▸ **What the task requires**
If a line of the records contains the string "along", copy it out.

(Saved entries)

Simulation summary

| Formula | Space group | Case | Method | Remark | Calculated min. direct gap [eV] | measured |
|---|---|---|---|---|---|---|
| monoclinic Li4YTaO6 | C2, no. 5 | - | LDA | - | 3.939 | - |
| orthorhombic TlRbAu2O4 | Amm2, no. 38 | fixed CsRbAu2O4 cell | HSE06@PBE | - | 3.421 | - |
| Ge2BiSbTeSe4 | Cm | -2.4% biaxial strain in the (100) plane | PBE | - | 0.291 | - |
| cubic BaCaLaAsO6 | F-43m, no. 216 | - | HSE06@PBE | - | 5.189 | - |
| tetragonal NaCuSe | P4/nmm, no. 129 | - | r²SCAN0 | - | 2.199 | - |
| Li2TaNbO6 | R-3 | +0.5% uniaxial strain along [11-20] | HSE06@PBE | - | 4.916 | - |
| monoclinic Ga3PAsSb | Cm, no. 8 | - | r²SCAN+D3(BJ) | - | 0.888 | - |
| orthorhombic ordered Ge0.5Sn0.5O2 | Cmmm, no. 65 | - | PBE0 | - | 3.087 | - |
| orthorhombic ordered SnHf0.5Ti0.5O3 | Amm2, no. 38 | - | HSE06 | - | 3.031 | - |
| orthorhombic Al2BiPO8 | P222, no. 16 | - | LDA | - | 1.612 | - |
| SbI3 (antimony triiodide) | - | nanosheet | HSE06 | - | 2.952 | - |
| beta-magnesium chloride | - | - | r²SCAN+D4 | - | 6.458 | MgCl2 (R-3m): band gap = 7.5 eV (estimated from Cl K X-ray emission and absorption spectra) |
| Mo2S3Se | P3m1 | +1.5% biaxial strain in the (0001) plane | PBE0@PBE | - | 2.431 | - |
| rutile tin dioxide | P42/mnm, no. 136 | uniaxial [001] strain of +3%, laterally clamped | PBE0@PBE | - | 3.027 | unstrained SnO2 (tetragonal, P42/mnm): band gap = 3.6 eV |
| orthorhombic ordered SnS0.875Se0.125 | Fmm2, no. 42 | - | HSE06 | doubtful | 1.060 | - |
| rhombohedral RbLaAsCl | R3m, no. 160 | (0001) biaxial strain, ε = -0.5% | HSE06@PBE | - | 2.579 | - |
| tetragonal Ba3ZrHf2O9 | P4/mmm, no. 123 | - | r2SCAN | - | 4.039 | - |
| monoclinic ordered W0.5Mo0.5S2 | Pm, no. 6 | (001) biaxial strain, ε = +2.25% | PBE+D3(BJ) | - | 1.422 | unstrained W0.5Mo0.5S2 (alloy, P63/mmc): smallest direct gap = 1.86 eV (300 K, A exciton transition energy, exciton binding not added) |
| trigonal ordered In0.5Ga0.5N | P3m1, no. 156 | - | PBE0 | - | 1.924 | In0.5Ga0.5N (alloy, wurtzite, P63mc): band gap = 1.75 eV (film, 295 K, optical absorption) |
| trigonal Sc2GaN3 | P-3m1, no. 164 | fixed Sc2InN3 cell | HSE06 | - | 3.181 | - |
| cubic BaSrZrSnO6 | F-43m, no. 216 | - | revPBE | - | 4.482 | - |
| Al3P2Sb | Imm2 | on the lattice of Ga3P2Sb | r²SCAN0 | - | 2.343 | - |
| tetragonal Sn3ZnO4 | P4mm, no. 99 | - | PBE+D3(BJ) | - | 1.598 | - |
| monoclinic ordered Hf0.5Zr0.5Se2 | C2/m, no. 12 | (100) biaxial strain, ε = +1% | HSE06@PBE | doubtful: the step to a band edge, which was taken from another method's bands, may not hold here | 1.006 | - |
| monoclinic ordered Ge0.4Si0.6 | Cm, no. 8 | (010) biaxial strain, ε = -2% | LDA | doubtful: the gap is so narrow that the bands may be crossed or inverted | 0.739 | - |
| tetragonal Bi2LuAlO6 | P4/mmm, no. 123 | - | PBE | doubtful: the gap is so narrow that the bands may be crossed or inverted | 0.096 | - |
| BaPdF4 | I4/mcm | - | HSE06@PBE | - | 3.491 | - |
| beta-gallium nitride | - | uniaxial strain ε = +1.5% along [001] | PBE0@PBE | - | 3.320 | unstrained GaN (zincblende, F-43m): band gap = 3.3 eV (low temperature) |
| orthorhombic SnSi2Ge3 | Imm2, no. 44 | (001) biaxial strain, ε = +1.2% | GW (G₀W₀@PBE) | - | 1.080 | - |
| HT-clinoenstatite magnesium metasilicate | - | uniaxial [001] strain of +2%, laterally clamped | PBE+D3(BJ) | - | 4.528 | unstrained MgSiO3 (enstatite, Pbca): band gap = 8.8 eV (300 K, normal-incidence specular reflectance) |
| trigonal Y2InN3 | P-3m1, no. 164 | - | GW (G₀W₀@PBEsol) | - | 2.751 | - |
| AlGaO3 | R3c | +1% uniaxial strain along [0001] | HSE06@PBE | - | 5.674 | AlGaO3 (alloy, R-3c): band gap = 6.45 eV (film, XPS energy-loss onset) |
Simulation summary

Calculations on Sr2CrO3 (Immm, orthorhombic) with PBE yield a maximum atomic magnetic moment μ_max of 2.56 Bohr magnetons, a μ0M of 0.00 T and an energy change from FM to the most stable non-FM ordering of -152 meV per magnetic atom. With PBE, we obtain for Cs2CrCl4 (dicesium chromium tetrachloride) (Cmce, orthorhombic) a maximum atomic magnetic moment μ_max of 3.39 Bohr magnetons, a μ0M of 0.20 T and an energy change from FM to the most stable non-FM ordering of 0.0 meV per magnetic atom.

| Compound | Case | Theory | Remark | Energy of the dissociated state (two OH groups) relative to the molecular state [eV] |
|---|---|---|---|---|
| one added water molecule (whole or as two hydroxyls) in amorphous In-Ga-Zn oxide (In:Ga:Zn = 2:1:1) | at a site beside a void where it rests at charge 0 as two hydroxyls, with O bonded to In at 2.14 Å, In at 2.14 Å, and O bonded to Zn at 2.06 Å, In at 2.12 Å | HSE06 (relaxed in HSE06) | a learned potential made the glass; not checked against measurements, and a related check on crystals missed; one site in one model | -0.48 |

PtHg2 (P4/mmm) by r2SCAN => formation energy -0.11 eV per atom; vs observed: formation enthalpy -44.4 kJ/mol (quoted)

Simulation summary

r²SCAN predicts that CeOF2 (P212121) has a calculated band gap of 1.64 eV.
HSE06 predicts that Sr2CaNbN3 (Cmcm) has a calculated band gap of 1.56 eV.
r²SCAN+U+rVV10 predicts that CrWCl6 (P2/m) has a calculated band gap of 1.76 eV.
PBE gives Cs4ZrSe4 (I-42m) a calculated band gap of 2.38 eV.
GW (G0W0@HSE06) gives LuInN2 (R-3m) (start: HSE06) a calculated band gap of 2.65 eV.
r²SCAN gives Sm2VRh3Si4 (C222) (remark: 4f levels left out) a calculated band gap of 0.00 eV.
r²SCAN predicts that KCuVS3 (Cmcm) has a calculated band gap of 0.00 eV.
HSE06 predicts that BaBO2Cl (P21) has a calculated band gap of 7.05 eV.
r²SCAN0 predicts that CsRbMg2F6 (Fm-3m) has a calculated band gap of 10.44 eV.
HSE06 predicts that Tl3InCl4 (R3m) has a calculated band gap of 1.92 eV.
HSE06 predicts that BiO2 (I41/a) has a calculated band gap of 2.01 eV. In the lab, BiO2 (C2/c) shows an optical gap of 2.0 eV (at an unstated temperature).
r²SCAN+U predicts that Na3UF7 (P41) has a calculated band gap of 2.01 eV.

At the r²SCAN+rVV10 level, diamond cubic tin (at 2 GPa) shows a calculated VBM–CBM gap of 0.00 eV. As measured, Sn (α (gray tin), Fd-3m) at ambient pressure has a band gap of 0.0 eV (zero-gap). According to PBE+D3, zinc-blende AlP in F-43m (+0.5% biaxial strain in the (001) plane) has a calculated VBM–CBM gap of 1.54 eV. In the lab, unstrained AlP (sphalerite, F-43m) shows a band gap of 2.5 eV (298 K). At the PBEsol level, LuRbS2 in R-3m shows a calculated VBM–CBM gap of 2.07 eV. Experiment gives LuRbS2 (R-3m) a band gap of 4.0 eV (doped, band edge in photoluminescence excitation). At the LDA level, C15 V2Ta in Fd-3m (+3% (001) biaxial strain) shows a calculated VBM–CBM gap of 0.00 eV. In experiments on unstrained V2Ta (C-15, Fd-3m), the band gap is 0 eV (a metal, no gap). According to PBEsol, graphite (carbon) in P6_3/mmc (+1.2% (0001) biaxial strain) has a calculated VBM–CBM gap of 0.00 eV. As measured, unstrained C (graphite, P63/mmc) has a band gap of 0.0 eV (0 K). At the HSE06 level, InAl3P4 in P-4m2 shows a calculated VBM–CBM gap of 2.25 eV. At the HSE06 level, hafnium oxysulfide in P2_13 shows a calculated VBM–CBM gap of 3.96 eV. At the PBEsol level, MoTiSi in P3m1 shows a calculated VBM–CBM gap of 0.00 eV. At the LDA level, LaIn in Pm-3m (on the lattice of YIn) shows a calculated VBM–CBM gap of 0.00 eV. At the r²SCAN+SOC level, AlB2N2P in P3m1 shows a calculated VBM–CBM gap of 0.29 eV. At the HSE06 level, AlScN2 in P3m1 (using the ScGaN2 cell parameters) shows a calculated VBM–CBM gap of 4.40 eV. At the GW (G0W0@PBE) level, perovskite potassium magnesium trifluoride (+2.4% (001) biaxial strain) shows a calculated VBM–CBM gap of 11.12 eV. At the PBEsol+SOC level, SnKP in P6_3mc (using the KSnAs cell parameters) shows a calculated VBM–CBM gap of 0.47 eV. At the HSE06@PBE level, CuAu-ordered AlGaN2 (-0.5% (001) biaxial strain) shows a calculated VBM–CBM gap of 4.19 eV. At the GW (G0W0@PBE) level, rock-salt magnesium sulphide shows a calculated VBM–CBM gap of 4.27 eV. According to PBEsol, SnCa in Cmcm has a calculated VBM–CBM gap of 0.00 eV.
Calculated properties

We ran r2SCAN meta-GGA on MnPdPt2 (space group P4/mmm) (remark: metallic, and in good metals electrons carry most of the heat) and found that its ratio of bulk modulus to shear modulus is 2.51, its P-wave velocity VP is 4.48 km/s, its transverse wave speed cT is 2.28 km/s, its vm is 2.56 km/s, its characteristic Debye temperature Θ is 310 K and its amorphous limit of the lattice thermal conductivity is 0.83 W/m·K.
We ran r2SCAN meta-GGA on Ca2NiGa7 (space group P-4m2, No. 115) and found that its Ca 3d projected DOS at the Fermi level (states/eV per Ca atom) is 0.24, its Ni 3d projected DOS at the Fermi level (states/eV per Ni atom) is 0.63, its Ga 4s projected DOS at the Fermi level (states/eV per Ga atom) is 0.044 and its Ga 4p projected DOS at the Fermi level (states/eV per Ga atom) is 0.23.
We ran r2SCAN meta-GGA on Ti8FeZn3 (space group P4/mmm) and found that its magnetization M is 0.0 Bohr magnetons per atom.
We ran r2SCAN meta-GGA on Sr3IrGa (space group Pmmn, No. 59) and found that its bandgap calculated with spin–orbit coupling (SOC) is 0.00 eV.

▸ **Answer to the problem**
| Li2TaNbO6 | R-3 | +0.5% uniaxial strain along [11-20] | HSE06@PBE | - | 4.916 | - |
| beta-gallium nitride | - | uniaxial strain ε = +1.5% along [001] | PBE0@PBE | - | 3.320 | unstrained GaN (zincblende, F-43m): band gap = 3.3 eV (low temperature) |
| AlGaO3 | R3c | +1% uniaxial strain along [0001] | HSE06@PBE | - | 5.674 | AlGaO3 (alloy, R-3c): band gap = 6.45 eV (film, XPS energy-loss onset) |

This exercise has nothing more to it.